“The more immediate approach to alpha is through structuring; you use options or products and structure trades so your risk-reward trade off is acute and you’re more favored to get a reward from taking risk,” said Singhal.  “On the other side of the spectrum is outright prediction, it’s an outright view, while it’s tactical it’s still fairly long-term. Most of us end up in one of these categories.”

Qplum offers its clients tactical strategies more resembling the former, highly diversified portfolios often containing 45 to 80 ETFs with frequent trading and rebalancing with goals of generating alpha and managing risks.

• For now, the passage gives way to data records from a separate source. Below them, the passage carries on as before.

1. tetragonal potassium pentafluorotellurate in I4mm, #107: PBE0 net spin moment 0.00 μ_B/atom
2. CaCuSc(CN2)3 in P63: r²SCANh enthalpy of formation -0.65 eV/atom
3. orthorhombic CuHgSbSe<sub>3</sub> in Cmc2<sub>1</sub>, #36: r²SCAN+rVV10 mass density 6.74 g/cc, energy above the convex hull of competing phases 73 meV atom⁻¹, cohesive energy 2.81 eV/atom
4. trigonal LiCrVCl<sub>6</sub> in P-31c, #163: PBE calculated lowest direct bandgap 0.13 eV
5. Mg4Sb2O9 in P-3c1: r2SCAN mass density 4.98 g/cc, energy above the convex hull of competing phases -13 meV atom⁻¹, cohesive energy 4.87 eV/atom
6. monoclinic lithium metaborate in Cc, #9: PBE0 E<sub>g</sub>^PBE0 10.91 eV [lab value: LiBO2 (P21/c): optical gap = 7.56 eV (vacuum-UV transmission cutoff)]
7. tetragonal Eu<sub>2</sub>AlSiO<sub>6</sub> in I4/mmm, #139: r2SCAN shear elastic modulus 139 GPa, elastic modulus 346 GPa
8. Li2GdGaSe4 in I-42m: r²SCAN+rVV10 maximum atomic magnetic moment μ<sub>max</sub> 7.02 μ_B, net magnetization 0.00 T, lowest energy among non-FM spin configurations, referenced to FM -4 meV per magnetic atom
9. trigonal KSeO<sub>3</sub> in P321, #150: r2SCAN atomic volume 19.9 Å³ per atom
10. cubic CsRbZrF<sub>6</sub> in F-43m, #216: r2SCAN atomic volume 23.8 Å³ per atom
11. trigonal Ga<sub>4</sub>As<sub>2</sub>O<sub>9</sub> in P321, #150: r²SCAN+rVV10 incompressibility 63 GPa
12. orthorhombic SrFe<sub>2</sub>OSe<sub>2</sub> in Pmmn, #59: r2SCAN shear elastic modulus 28 GPa, elastic modulus 72 GPa
13. hexagonal Pa<sub>3</sub>TaSb<sub>5</sub> in P6<sub>3</sub>/mcm, #193: r²SCAN+rVV10 atomic volume 24.7 Å³ per atom
14. PN2H in C2: HSE06 calculated energy band gap 5.39 eV
15. monoclinic PbSnS<sub>3</sub> in C2/m, #12: G0W0 with spin-orbit coupling calculated energy band gap 1.72 eV [lab value: PbSnS3 (orthorhombic, Pnma): band gap = 1.05 eV]
16. tetragonal NaHfTaWO<sub>8</sub> in I-4, #82: r2SCAN mass density 8.39 g/cc, energy above the convex hull of competing phases 80 meV atom⁻¹, cohesive energy 6.70 eV/atom
17. triclinic CoRhF<sub>6</sub> in P-1, #2: r²SCAN+U maximum atomic magnetic moment μ<sub>max</sub> 2.71 μ_B, net magnetization 0.48 T, lowest energy among non-FM spin configurations, referenced to FM 2.6 meV per magnetic atom
18. tetragonal Ni<sub>4</sub>CuZnSi<sub>2</sub> in P4/mmm, #123: r2SCAN incompressibility 208 GPa
19. orthorhombic NaSnPS in I2<sub>1</sub>2<sub>1</sub>2<sub>1</sub>, #24: r²SCAN+rVV10 net spin moment 0.00 μ_B/atom
20. CsPt2Te3 in R-3m: a Pourbaix diagram (r²SCAN+rVV10, with tabulated energies of ions and oxides) highest atomic fraction in aqueous or gaseous species (excluding O and H atoms) at pH 1 over the potential range −0.7 to 0.7 V 67 %, volume ratio of oxygen-containing solid products to the parent phase at its least stable potential between −0.7 and 0.7 V at pH 1 0.0, max. ΔG<sub>pbx</sub> (pH 1, −0.7 to 0.7 V) 0.55 eV/atom
21. trigonal Li<sub>2</sub>MnTeO<sub>6</sub> in P-31c, #163: r²SCAN+U atomic volume 10.3 Å³ per atom
22. Mn3CrO8 in P-3m1: r²SCAN+rVV10 maximum atomic magnetic moment μ<sub>max</sub> 2.42 μ_B, net magnetization 0.11 T
23. rhombohedral TlScTe<sub>2</sub> in R-3m, #166: PBE net spin moment 0.00 μ_B/atom
24. orthorhombic lead bromide iodide in Pnma, #62: r²SCAN+rVV10 enthalpy of formation -0.90 eV/atom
We ran r²SCAN on TaVRe2 (space group Fm-3m) and found that its formation energy from the elements is -0.41 eV atom⁻¹.
When cesium bismuth double molybdate (space group P-3m1, no. 164) is calculated with r²SCAN, the formation energy from the elements is -2.03 eV atom⁻¹.
When KBaSb (space group P-62m) is calculated with HSE06, the formation energy from the elements is -0.86 eV atom⁻¹.
When CsGeH3 (space group Cm, no. 8) is calculated with r²SCAN, the formation energy from the elements is -0.20 eV atom⁻¹.
When Ba2EuS7 (space group C2) is calculated with r²SCAN, the formation energy from the elements is -1.43 eV atom⁻¹.
We ran r²SCAN on Na2Mg4Hg4Cd (space group Ibam) and found that its formation energy from the elements is -0.19 eV atom⁻¹.
When Zn2PI (space group R-3m, no. 166) is calculated with r²SCAN+rVV10, the formation energy from the elements is -0.21 eV atom⁻¹.
We ran r²SCAN+rVV10 on La2In2Bi (space group P63/mmc) and found that its formation energy from the elements is -0.82 eV atom⁻¹.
DFT results

When Lu3Al5O12 (Ia-3d) (ion: Cu, by: interstitial, directions: 1) is calculated with HSE06 (on a learned potential's structures, which DFT didn't relax again where its forces were small, with any size correction from that potential's own relaxations, and in HSE06's lattice), the HSE06 diffusion barrier for interstitial copper along the most favourable path is 0.51 eV.
When Ga2Mo (Fddd, orthorhombic) is calculated with r2SCAN+rVV10, the enthalpy of formation is -0.12 eV atom⁻¹.
When the (0001) surface of Rh3Mo2VTi2C4 (P63/mmc, hexagonal) (slab: large) is calculated with learned potential, on a structure that it relaxed and DFT didn't, the MLIP adsorption energy of H2O at the MLIP-relaxed geometry, without DFT relaxation is -0.47 eV, the MLIP adsorption energy of NH3 at the MLIP-relaxed geometry, without DFT relaxation is -0.99 eV and the ΔE_ads(H2O) − ΔE_ads(NH3) predicted by a machine-learning force field (MLFF) on a structure relaxed by the MLFF rather than DFT is 0.51 eV.
When Li2Ge2O5 (Ccc2) is calculated with r2SCAN+rVV10, the enthalpy of formation is -2.03 eV atom⁻¹.
When a neutral nitrogen vacancy in Nb5Hf11N16 (I4mm, tetragonal) is calculated with PBEsol, the M_tot(with vacancy) − M_tot(pristine) is 0.00 μ_B.
When RuHf6Sb2 (P-62m, hexagonal) is calculated with r²SCAN, the theoretical density is 12.45 g/cc, the ΔE vs. competing phases is 15 meV per atom, the cohesive energy per atom is 6.05 eV atom⁻¹ and the DOS(E_F) is 0.64 per eV per atom.
When MgCsSiTe3 (P-31m, trigonal) is calculated with r2SCAN+rVV10, the theoretical density is 4.36 g/cc, the ΔE vs. competing phases is 2 meV per atom and the cohesive energy per atom is 3.29 eV atom⁻¹.
When ErCa3LiO5 (P21, monoclinic) is calculated with r²SCAN, the enthalpy of formation is -3.20 eV atom⁻¹.
We ran r2SCAN+rVV10 on GaC2H6TeI (P1, triclinic) and found that its theoretical density is 3.41 g/cc, its ΔE vs. competing phases is 23 meV per atom and its cohesive energy per atom is 3.59 eV atom⁻¹.
When ScYSe3 (R3c, rhombohedral) is calculated with r²SCAN, the enthalpy of formation is -2.04 eV atom⁻¹.
When Ga in dilute solid solution in scandium monogermanide (ScGe) (P63/mmc, hexagonal) is calculated with PBEsol, the Ga solution energy E_sol is 0.62 eV, the dissolution energy of gallium at saturation is 0.92 eV, the volume change per Ga solute atom is 1.4 Å3 and the heat of solution at saturation minus that from the element is 0.30 eV.
When Tb2Ba3O6 (P42/mnm, tetragonal) is calculated with r²SCAN, the enthalpy of formation is -3.23 eV atom⁻¹.
We ran optB86b-vdW on Hf3Te2 (P4/mnc) and found that its average volume per atom is 26.0 Å3/atom.
We ran r2SCAN+D4 on the (20-23) surface of Nb2S (P63/mmc) (remark: perhaps lowered by a distortion) and found that its γ_surf is 1.71 J m⁻².
When SnV2I6 (P-31m) is calculated with r2SCAN+rVV10, the theoretical density is 5.21 g/cc, the ΔE vs. competing phases is 62 meV per atom and the cohesive energy per atom is 3.13 eV atom⁻¹.
When Au3CuTi4 (P4/nmm, tetragonal) is calculated with r²SCAN, the shear modulus μ is 68 GPa and the E is 177 GPa.
We ran r²SCAN on GaPt6U (Cmmm, orthorhombic) (remark: the magnetic order is undecided) and found that its total magnetic moment per atom is 0.18 Bohr magnetons per atom.
We ran HSE06 on Cu3NaS2 (Fd-3m, cubic) and found that its calculated min. direct gap is 2.41 eV.
When a neutral oxygen vacancy in PaBiK2O6 (P4/mmm, tetragonal) (O-rich conditions) is calculated with r²SCAN, the formation energy is 1.61 eV.
We ran derived from HSE06, and from the study of self-trapping (r2SCAN+rVV10, with the carrier's self-interaction removed), with any spin-orbit correction on (NH4)2C2O4·H2O (Pba2) and found that its calculated energy gap, corrected for any spin-orbit coupling, minus the depth of the self-trapped hole (STH) state measured from the VBM is 1.30 eV.
We ran r²SCAN on the (10-14) surface of Mo24Se31 (R3, rhombohedral) and found that its r2SCAN-calculated energy of nondissociative adsorption of NH3 is -1.39 eV.
When Sr4Li4Sb3As (Pm, monoclinic) is calculated with DD-RSH-CAM with spin-orbit coupling, the offset of the lowest direct gap above the band gap calculated with DD-RSH-CAM is 0.00 eV.
We ran r²SCAN on HfTi2O6 (Cm) (no spin) and found that its average volume per atom is 11.4 Å3/atom.
We ran r2SCAN+U on MgNiO3 (R-3) and found that its theoretical density is 4.68 g/cc and its ΔE vs. competing phases is 78 meV per atom.
When thorium ditelluride (ThTe2) (Pnma, orthorhombic) is calculated with r²SCAN, the enthalpy of formation is -1.42 eV atom⁻¹.
When GaTeI (P21/c) is calculated with r2SCAN+D4, the area-normalized exfoliation energy is 11.9 meV Å⁻².
When Cd2HgSiO5 (P4/nmm, tetragonal) is calculated with r²SCAN, the incompressibility is 133 GPa.
We ran HSE06 on Zn3Si2P2Se4 (I-42d, tetragonal) and found that its calculated min. direct gap is 2.68 eV and its calculated band gap with SOC is 2.59 eV.
When the (013) surface of Pd7PtIn2Al2 (Pm) is calculated with r2SCAN+rVV10, the γ_surf is 1.66 J m⁻².
When the (021) surface of AlCu2 (Cmcm, orthorhombic) is calculated with r²SCAN, the γ_surf is 1.55 J m⁻².
We ran PBEsol on yttrium disilicate (Y2Si2O7) (C2, monoclinic) and found that its enthalpy of formation is -3.23 eV atom⁻¹.
We ran r²SCAN on PbC2O6 (R-3, rhombohedral) and found that its total magnetic moment per atom is 0.00 Bohr magnetons per atom.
DFT results

Crystal; Case; Theory; Remark; Result
amorphous SiOCN containing 11 atomic percent hydrogen (modeled as Si40O40N18C10H14); reaction Si-N + H2O → Si-OH + H-N of one molecule with one Si-N bond, one representative scissile bond of 1.72 Å making angles of 122° and 127° at N, first shells: 2 O and 2 N around the attacked Si, 3 Si around the leaving N; r2SCAN+rVV10; the glass is a bond-switching model; zero-point correction to the energy of the molecule beside the bond before it reacts (relative to the free gas and the empty glass) 0.10 eV
silanol-terminated alpha-quartz SiO2(0001) (9.7 OH nm⁻², all geminal); ordered monolayer of the silanetriol C11H26O3Si (O-H* + R-Si(OH)3 → O-Si(OH)2R* + H2O, R = undecyl); r2SCAN+rVV10 on rev-vdW-DF2 geometries; "this kind of calculation missed its lab check; the silanes aren't cross-linked; at one density or more, includes a rearrangement of the surface"; packing density with the lowest energy per molecule (out of 3.25 and 4.87) 4.87 molecules/nm²
fifth transition state in the aqueous cleavage of the Si-N bond of Si(NH2)3-NHSi(NH2)3 (a cluster model of silicon nitride) by acid hydrolysis with H3O⁺; "3 further explicit waters, etchant at 1 mol/L, associative path; at this point: H transfer"; ωB97M-V/SMD//B3LYP-D4; -; "Si-N Wiberg bond order (bond to the leaving group) 0.53; intrinsic atomic orbital charge on the central Si 1.74 e; intrinsic atomic orbital charge on the leaving N -0.96 e"
amorphous InGaZnO4 of low density (5.24 g/cm³); O atom (bonded to 3 In and 1 Zn at 1.93 to 2.45 Å), defect-free, quenched sample 1; LAK on r2SCAN geometries; "such values missed their lab check; a learned potential made the glass"; quadrupole coupling C_Q of ¹⁷O 3.50 MHz
freestanding (001)-oriented tetragonal HfO2 (P42/nmc) thin film with a thickness of 6 cation layers; indexing cell 3.6 Å × 3.6 Å × 5.2 Å, NH3 uptake of 1 per 25 Å² per side; r2SCAN on r2SCAN+rVV10 geometries; "not checked against measurements; the film left that phase as it relaxed, and what it became depends on the search; sensitive to the arrangement of H"; magnitude of the difference between its faces' vacuum levels 0.01 eV
bare Mo(110); "C atom (bonded to H, 2 C and Co; one of 5 alike) of intact adsorbed CoCp(CO)2, coverage 0.89 per nm²"; RPBE ΔSCF on r2SCAN+rVV10 geometries; its lab check passed, but had no case like this; core-level C 1s binding energy (from the Fermi level, calibrated to one measured line) 284.55 eV
amorphous Al2O3 with 7.2 OH/nm²; reaction benzotriazole → C6H4N3* + H* (by N-H scission), 1.11 nm² periodic slab model; optB88-vdW//r2SCAN+rVV10; "r2SCAN+rVV10 missed its lab check on barriers; a higher saddle may lie on the way; includes a surface proton's move; one patch of a glass that a learned potential made; other bonds change too; the slab has a lower form"; activation barrier (from the adsorbed state) 0.59 eV
*Al(CH3CH(CH2)CH3)2Cl → *Al(CH3CH(CH2)CH3)2 + *Cl on RhAl(110) (Al/Rh termination); -; harmonic transition-state theory on optB88-vdW//rev-vdW-DF2; "the same calculation in rev-vdW-DF2 missed its lab check on barriers; an adsorbate has partly split"; "log10 of the forward rate constant in s⁻¹ (200 °C) 10.1; log10 of the forward rate constant in s⁻¹ (300 °C) 10.6; log10 of the forward rate constant in s⁻¹ (400 °C) 11.0"
amorphous GaZnO_x (Ga/Zn = 1/1); "Ga atom (neighbours O at 1.85, 1.85, 1.86 and 1.88 Å; nearest metal Zn at 3.01 Å; 3.12 Å from the defect) at interstitial H (charge 0; as H on metal; nearest metals Zn at 1.7 Å, Zn at 1.9 Å, Ga at 3.1 Å, Zn at 3.4 Å and Ga at 3.6 Å)"; LAK on r2SCAN geometries; "a learned potential made the glass; the structure isn't a minimum in HSE06; this form is never the stable one in HSE06"; "net s spin on the atom (in its PAW sphere) -0.003 electrons; net p spin on the atom (in its PAW sphere) -0.004 electrons; net d spin on the atom (in its PAW sphere) 0.001 electrons"
face-centered cubic cobalt; Li_Co defect; PBEsol; the same calculation in RPBE missed its lab check; "relaxation volume 0.2 Å³; slope of the formation energy with tensile biaxial strain in the (111) plane -5 meV/%; slope of the formation energy with tensile strain under uniaxial stress along [100] -1 meV/%"
gas-phase proton-transfer reaction SiH2I2 + HCOOH → SiHI2OCHO + H2; -; transition-state theory with Eckart tunneling on ωB97M-V//ωB97X-D3(BJ); this method missed its lab check on rates; "log10 of the rate constant in cm³ molecule⁻¹ s⁻¹ (100 °C, high-pressure limit) -27.7; log10 of the rate constant in cm³ molecule⁻¹ s⁻¹ (200 °C, high-pressure limit) -25.1; log10 of the rate constant in cm³ molecule⁻¹ s⁻¹ (300 °C, high-pressure limit) -23.3; log10 of the rate constant in cm³ molecule⁻¹ s⁻¹ (400 °C, high-pressure limit) -22.1"
α-gallium nitride; V_Ga–Mg_Ga complex, charge -1, spin 3/2, about C1 symmetry, nucleus: Ga with 4 N at 1.93 to 1.95 Å, 5.15 Å from the atom with the most spin; PBEsol on HSE06 geometries; the isotropic part lacks core polarization; "isotropic ⁶⁹Ga hyperfine coupling a -27.7 MHz; axial ⁶⁹Ga hyperfine coupling b (A∥ = a + 2b) 1.07 MHz"
Ir(111), with a quarter layer of O in fcc hollows (2×2); "surface Ir atom (bonded to 9 Ir, and to C of the adsorbate; 1.0 Å below the adsorbate-free surface's top heavy atom) beside intact adsorbed Mo(CO)6, coverage 0.98 per nm²"; RPBE ΔSCF on r2SCAN+rVV10 geometries; "its lab check passed, but had no case like this; partly dissociated, with a bond stretched by over 18%; at best metastable, as a reacted form is lower; a bond of the surface opens"; "core-level Ir 4f7/2 binding energy (from the Fermi level, calibrated to one measured line) 61.14 eV; core-level Ir 4f7/2 binding-energy shift (relative to the substrate's own line) 0.33 eV"
OH- and NH-terminated β-Si3N4(0001) (6.0 OH/nm², 6.0 NH/nm²); tricarbonyl(1,3-cyclohexadiene)ruthenium adsorbed, 1.50 nm² periodic slab model; r2SCAN+rVV10; "not checked against measurements; the slab has a lower form"; molecular adsorption energy (negative if bound) -0.69 eV
RuAl (CsCl prototype), Σ5 (210)[001] symmetric tilt GB, Cl on Ru site; A = 1.19 nm² per solute; r2SCAN; "not checked against measurements; the host has moments that may be an artifact"; "Rice-Wang change in the work of separation per solute atom (negative if embrittling) (solute left where the cleavage finds it) -2.49 eV; change in the work of separation per area (solute left where the cleavage finds it) -0.33 J/m²; free-surface segregation energy from a substitutional site in bulk RuAl (negative if bound) (solute left where the cleavage finds it) -3.87 eV"
a-In-Ga-Zn-O (In:Ga:Zn = 5:1:6) containing an H_i defect; Fermi energy at E_C, chemical potential set by ½H2; HISS; "a learned potential made the glass; not checked against measurements"; "standard deviation over sites of the formation energy (charge +1) 0.23 eV; standard deviation over sites of the formation energy (charge -1, counting only the hydride at -1) 0.32 eV"
Al-doped, O-deficient tetragonal HfO2 (P42/nmc) with Al on 6.25% of cation sites and compensating vacancies on 1.56% of O sites; polar-phase (111) in-plane lattice, ε_∥ = +2%, this phase in its lowest-energy epitaxial orientation, single quasirandom Hf30Al2O63 supercell; r2SCAN+rVV10; the tetragonal cell is distorted, and is tetragonal only on average; "effective coordination number of Al 4.4; mean bond length of Al 1.833 Å; effective coordination number of Hf 6.3; mean bond length of Hf 2.126 Å; effective coordination number of O 3.1; mean bond length of O 2.103 Å"
monoclinic P21/c ZrO2 with 6.25% cation-site Nd doping and 1.56% of O sites vacant for charge compensation; cell and ions relaxed to zero stress, single Zr30Nd2O63 SQS cell; HSE06; -; "mean static permittivity (at fixed strain) 19.8; lowest principal static permittivity (at fixed strain) 16.8; middle principal static permittivity (at fixed strain) 20.5; highest principal static permittivity (at fixed strain) 21.9"
gaseous ScCl3(OH2); name: aquatrichloroscandium; ωB97X-D3(BJ); -; "Hirshfeld charge on the Sc atom 0.52 e; least positive Hirshfeld charge on one Cl atom -0.27 e; most positive Hirshfeld charge on one Cl atom -0.26 e; Hirshfeld charge on the aqua ligand 0.28 e"
clean (100) surface of TiN; "reaction [C2H5O]* + MoO2Cl2 → Cl* + [C2H5O]MoO2Cl at a full inhibitor layer of ethanol (bound by EtOH → C2H5O* + ½ H2; 6.7 per nm²), less one molecule per cell,, 1.78 nm² periodic slab model"; optB88-vdW//r2SCAN+rVV10; "not checked against measurements; its electronic state is in doubt"; reaction energy (from the separated reactants to the separated products) 0.20 eV
SiCl2I* dissociation to SiClI* and Cl* on Mo/Si-terminated t-MoSi2(110); -; harmonic transition-state theory on RPBE//rev-vdW-DF2; -; "log10 of the forward rate constant in s⁻¹ (200 °C) 11.8; log10 of the forward rate constant in s⁻¹ (300 °C) 11.9; log10 of the forward rate constant in s⁻¹ (400 °C) 12.0; log10 of the backward rate constant in s⁻¹ (300 °C, per site at unit coverages) 11.2"
decomposition of surface-bound Si2H6 to surface-bound SiH3SiH2 and H on Ru(0001) with 5.9 coadsorbed O atoms per nm²; periodic surface cell of 1.02 square nanometres; harmonic transition-state theory on RPBE//rev-vdW-DF2; an adsorbate has partly split; log10 of the backward rate constant in s⁻¹ (300 °C, per site at unit coverages) 12.7
reaction SO3(g) + e⁻ → SO2⁺(g) + O⁻(g) + e⁻; -; CCSD(T)//ωB97X-D3(BJ); not checked against measurements; thermochemical threshold energy at 0 K 14.34 eV
chlorine atom replacing oxygen in a free-standing SnO monolayer; -; HSE06; "the same atoms are lower as another defect; such sites, shapes and spins missed their lab check"; "net spin moment (charge -2) 1 μB; distance from the Cl atom to its nearest neighbour, Sn (charge -2) 2.62 Å; Bader charge of the Cl atom (charge -2) -0.71 e"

Singhal says that her portfolios are currently overweight U.S. equities, international real estate and commodities. They have also recently shifted away from long-term fixed income into short-term bonds and TIPS.

Main Management, on the other hand, offers ETF rotation strategies to its clients with a primary goal of generating additional returns.

“Sector rotation can be a nice way to own U.S. equity markets at this point in the cycle,” said King, noting that there were opportunities to create alpha in sector rotation. “A lot of that is caused by the dispersion between different sectors in the S&P 500. Returns have been very concentrated -- consumer discretionary, technology and health care have been drivers of returns this year. You have other sectors in line with cash.”

King’s sector rotational strategy is currently overweight financials, with slight tilts toward technology, health care and materials, he said.

Main Management also offers country-sector rotation and a global tactical allocation strategy. Those portfolios have been overweight Japan, Mexico and China, said King.

Still, regardless of strategy, it’s hard to beat the market, said Choy, which makes tactical management difficult because market performance has become a default benchmark for many investors.

Investors can now get market exposure for free: Fidelity became the first to offer a zero-expense ratio mutual fund earlier this year, said King, who believes a zero-fee ETF is a likelihood in the near future. In some sense, no-cost ETFs already exist as some large firms generate revenue by lending securities from an ETF’s underlying basket of holdings and pass some or all of those revenues on to the end investor, offsetting the ETF’s fees.

“Our industry will continue to shrink,” said Choy. “The more you get fee compression, the more things move to free, the more we have to deliver something.”